What you should do
Every line below should be given again without alteration.

Data shown
☆ ☆ ☆

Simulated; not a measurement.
{"material": "amorphous B₀.₆Y₀.₄O₁.₂₉N₀.₁₄ on Si₃Ge", "family": "amorphous insulators on silicon, germanium and other cubic channels", "design": {"channel": "Si3Ge", "host": "B", "guest": "Y", "share": 0.4, "nitrogen": 0.1}, "what": "one periodic stack of amorphous B₀.₆Y₀.₄O₁.₂₉N₀.₁₄ and Si₃Ge(001), with two interfaces", "formula": "Y22B33Ge24N9O85Si64", "method": "A stack is periodic, with two abrupt interfaces on Si₃Ge(001), and has no native oxide, interlayer, hydrogen or fixed charge. The insulator has just enough extra anions to take the electrons of the faces' cut bonds. The channel is an unstrained, ordered cell of eight atoms, and not a random alloy. The insulator was melted and quenched between the faces by the learned potential PET-MAD, with every mass set to 25 u, under restraints that keep the channel whole, its back bonds free of anions, the anions apart and the film unpolarised. Then r²SCAN relaxed it for up to about eight steps at one k-point, with the channel's inner planes held, and lined up the two sides by the potentials at their atoms. The insulator's edges are medians over 6 cells of the glass alone, which PET-MAD quenched and r²SCAN relaxed. They are from PBE0 with 1/ε∞ of exact exchange, in one snapshot of PET-MAD's zero-point and 300 K vibrations. The channel's edges are HSE06's at r²SCAN's lattice, with the valence edge raised as spin–orbit coupling raises r²SCAN's. The code is our DFT code, but for the channel's lattice and spin–orbit shift and the glass's ε∞, which are VASP's.", "check_against_measurements": {"summary": "This method failed its check, against internal photoemission from one group on 12 channels and photoemission from seven groups on silicon. Between channels, a change in the insulator's conduction edge over the channel's valence edge was 0.68 eV off (root mean square), where 0.5 was allowed and predicting no change gives 0.70. A change of insulator was 0.69 eV off for electrons, against 0.64, and 0.87 for holes, against 0.92. Without silica, both were about twice as far off as predicting no change. Against internal photoemission, the conduction edges of insulators other than silica lay 0.5 eV too low on silicon, on average, and 0.5 eV too high on germanium. Barriers for holes were 0.7 eV too high on average, and Al₂O₃'s and HfO₂'s on silicon 0.9 to 2.3 eV too high. Nine of the alloy channels weren't compared, SiGe among them. The channel's gap, which the barrier for electrons subtracts, is unchecked, as are the density, the permittivity and the bonds.", "properties": {}}, "caveats": ["The potential feels no long-range field, and it sets where the ions near the interface end up, and so the interface's dipole. Melting eight pairs again in r²SCAN moved their mean barriers by up to 0.7 eV, and the standard errors leave that out.", "A stack has a gap if r²SCAN gives it over 0.3 eV at its one k-point. The others are averaged in, and the mean is unsound if they are the majority.", "By our own rule, a cell is partly crystallised if its cations' strongest Bragg peak is over half a perfect crystal's. Glassy ones have 0.15 to 0.4 of it, and some lie between.", "The 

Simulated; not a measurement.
{"formula": "Ta2Co", "space_group": "I4/mcm", "property": "vacancy", "of": {"defect": "Co vacancy", "charge": 0}, "method": {"name": "r²SCAN supercell, relaxed in a fixed cell", "program": "dft", "known_error": "In 25 pure metals the vacancy's energy was 0.3 eV from the measured one on average and up to 1.1 eV off; no alloy or metallic compound was checked, and of magnetic compounds only two oxides, whose O vacancies were 0.3 and 0.9 eV too high."}, "notes": ["It is in a supercell of 48 atoms that repeats every 9.9 Å.", "In the compound the chemical potential of Co is at most its element's, and wherever it is lower, the vacancy costs less by as much.", "The values leave out spin–orbit coupling."], "structure": {"cell": {"a": 6.079, "c": 4.965}, "sites": [["Ta", "8h", 0.1614, 0.6614, 0], ["Co", "4a", 0, 0, 0.25]], "relaxed_in": "r²SCAN", "starting_structure": "a measured one from the Crystallography Open Database"}, "values": {"formation_energy_with_its_atom_put_in_its_element_eV": 2.6, "the_same_with_no_atom_moved_eV": 2.66, "element_as": "ferromagnetic fcc Co (space group Fm-3m, lower in r²SCAN than its usual form)", "change_of_net_moment_muB": 0.0}, "ground_state": {"method": "r²SCAN", "program": "dft", "energy_above_hull_meV_per_atom": 0, "magnetic_order": "none"}, "notes_on_the_results": {"notes": ["Relaxing moves the nearest atoms: 2 Co by 0.03 Å outwards on average; 8 Ta by 0.03 Å inwards on average.", "A learned potential (PET-OMat) gave DFT its first guess, and found no other low minimum by pushing the atoms around this vacancy."]}, "run_times": {"this_property": ["The learned potential PET-OMat, relaxations of a supercell with a vacancy (47 atoms, 1 defect position): 22 s on 16 vCPUs (AMD EPYC).", "r²SCAN relaxation in a fixed cell, 2 runs (3×3×3 k-mesh): 2.4 min (47 atoms, 4 steps) and 5.0 min (48 atoms, 3 steps) on 16 vCPUs (AMD EPYC).", "r²SCAN single point, 3 runs (47 atoms): from 2.8 min (192 k-points) to 13 min (3×3×3 k-mesh, spin-polarised) on 16 vCPUs, summing to 20 min.", "r²SCAN single point, 3 runs: from 3 s (6 atoms, 6×6×6 k-mesh) to 2.4 min (47 atoms, 3×3×3 k-mesh) on 4 vCPUs (AMD EPYC), summing to 2.6 min.", "Together these used 7.5 vCPU-hours.", "Its runs, timed or not, include those on the perfect crystal, but not any shared ones behind its element's energy."]}}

☆ ☆ ☆

Output of the exercise
Simulated; not a measurement.
{"material": "amorphous B₀.₆Y₀.₄O₁.₂₉N₀.₁₄ on Si₃Ge", "family": "amorphous insulators on silicon, germanium and other cubic channels", "design": {"channel": "Si3Ge", "host": "B", "guest": "Y", "share": 0.4, "nitrogen": 0.1}, "what": "one periodic stack of amorphous B₀.₆Y₀.₄O₁.₂₉N₀.₁₄ and Si₃Ge(001), with two interfaces", "formula": "Y22B33Ge24N9O85Si64", "method": "A stack is periodic, with two abrupt interfaces on Si₃Ge(001), and has no native oxide, interlayer, hydrogen or fixed charge. The insulator has just enough extra anions to take the electrons of the faces' cut bonds. The channel is an unstrained, ordered cell of eight atoms, and not a random alloy. The insulator was melted and quenched between the faces by the learned potential PET-MAD, with every mass set to 25 u, under restraints that keep the channel whole, its back bonds free of anions, the anions apart and the film unpolarised. Then r²SCAN relaxed it for up to about eight steps at one k-point, with the channel's inner planes held, and lined up the two sides by the potentials at their atoms. The insulator's edges are medians over 6 cells of the glass alone, which PET-MAD quenched and r²SCAN relaxed. They are from PBE0 with 1/ε∞ of exact exchange, in one snapshot of PET-MAD's zero-point and 300 K vibrations. The channel's edges are HSE06's at r²SCAN's lattice, with the valence edge raised as spin–orbit coupling raises r²SCAN's. The code is our DFT code, but for the channel's lattice and spin–orbit shift and the glass's ε∞, which are VASP's.", "check_against_measurements": {"summary": "This method failed its check, against internal photoemission from one group on 12 channels and photoemission from seven groups on silicon. Between channels, a change in the insulator's conduction edge over the channel's valence edge was 0.68 eV off (root mean square), where 0.5 was allowed and predicting no change gives 0.70. A change of insulator was 0.69 eV off for electrons, against 0.64, and 0.87 for holes, against 0.92. Without silica, both were about twice as far off as predicting no change. Against internal photoemission, the conduction edges of insulators other than silica lay 0.5 eV too low on silicon, on average, and 0.5 eV too high on germanium. Barriers for holes were 0.7 eV too high on average, and Al₂O₃'s and HfO₂'s on silicon 0.9 to 2.3 eV too high. Nine of the alloy channels weren't compared, SiGe among them. The channel's gap, which the barrier for electrons subtracts, is unchecked, as are the density, the permittivity and the bonds.", "properties": {}}, "caveats": ["The potential feels no long-range field, and it sets where the ions near the interface end up, and so the interface's dipole. Melting eight pairs again in r²SCAN moved their mean barriers by up to 0.7 eV, and the standard errors leave that out.", "A stack has a gap if r²SCAN gives it over 0.3 eV at its one k-point. The others are averaged in, and the mean is unsound if they are the majority.", "By our own rule, a cell is partly crystallised if its cations' strongest Bragg peak is over half a perfect crystal's. Glassy ones have 0.15 to 0.4 of it, and some lie between.", "The 

Simulated; not a measurement.
{"formula": "Ta2Co", "space_group": "I4/mcm", "property": "vacancy", "of": {"defect": "Co vacancy", "charge": 0}, "method": {"name": "r²SCAN supercell, relaxed in a fixed cell", "program": "dft", "known_error": "In 25 pure metals the vacancy's energy was 0.3 eV from the measured one on average and up to 1.1 eV off; no alloy or metallic compound was checked, and of magnetic compounds only two oxides, whose O vacancies were 0.3 and 0.9 eV too high."}, "notes": ["It is in a supercell of 48 atoms that repeats every 9.9 Å.", "In the compound the chemical potential of Co is at most its element's, and wherever it is lower, the vacancy costs less by as much.", "The values leave out spin–orbit coupling."], "structure": {"cell": {"a": 6.079, "c": 4.965}, "sites": [["Ta", "8h", 0.1614, 0.6614, 0], ["Co", "4a", 0, 0, 0.25]], "relaxed_in": "r²SCAN", "starting_structure": "a measured one from the Crystallography Open Database"}, "values": {"formation_energy_with_its_atom_put_in_its_element_eV": 2.6, "the_same_with_no_atom_moved_eV": 2.66, "element_as": "ferromagnetic fcc Co (space group Fm-3m, lower in r²SCAN than its usual form)", "change_of_net_moment_muB": 0.0}, "ground_state": {"method": "r²SCAN", "program": "dft", "energy_above_hull_meV_per_atom": 0, "magnetic_order": "none"}, "notes_on_the_results": {"notes": ["Relaxing moves the nearest atoms: 2 Co by 0.03 Å outwards on average; 8 Ta by 0.03 Å inwards on average.", "A learned potential (PET-OMat) gave DFT its first guess, and found no other low minimum by pushing the atoms around this vacancy."]}, "run_times": {"this_property": ["The learned potential PET-OMat, relaxations of a supercell with a vacancy (47 atoms, 1 defect position): 22 s on 16 vCPUs (AMD EPYC).", "r²SCAN relaxation in a fixed cell, 2 runs (3×3×3 k-mesh): 2.4 min (47 atoms, 4 steps) and 5.0 min (48 atoms, 3 steps) on 16 vCPUs (AMD EPYC).", "r²SCAN single point, 3 runs (47 atoms): from 2.8 min (192 k-points) to 13 min (3×3×3 k-mesh, spin-polarised) on 16 vCPUs, summing to 20 min.", "r²SCAN single point, 3 runs: from 3 s (6 atoms, 6×6×6 k-mesh) to 2.4 min (47 atoms, 3×3×3 k-mesh) on 4 vCPUs (AMD EPYC), summing to 2.6 min.", "Together these used 7.5 vCPU-hours.", "Its runs, timed or not, include those on the perfect crystal, but not any shared ones behind its element's energy."]}}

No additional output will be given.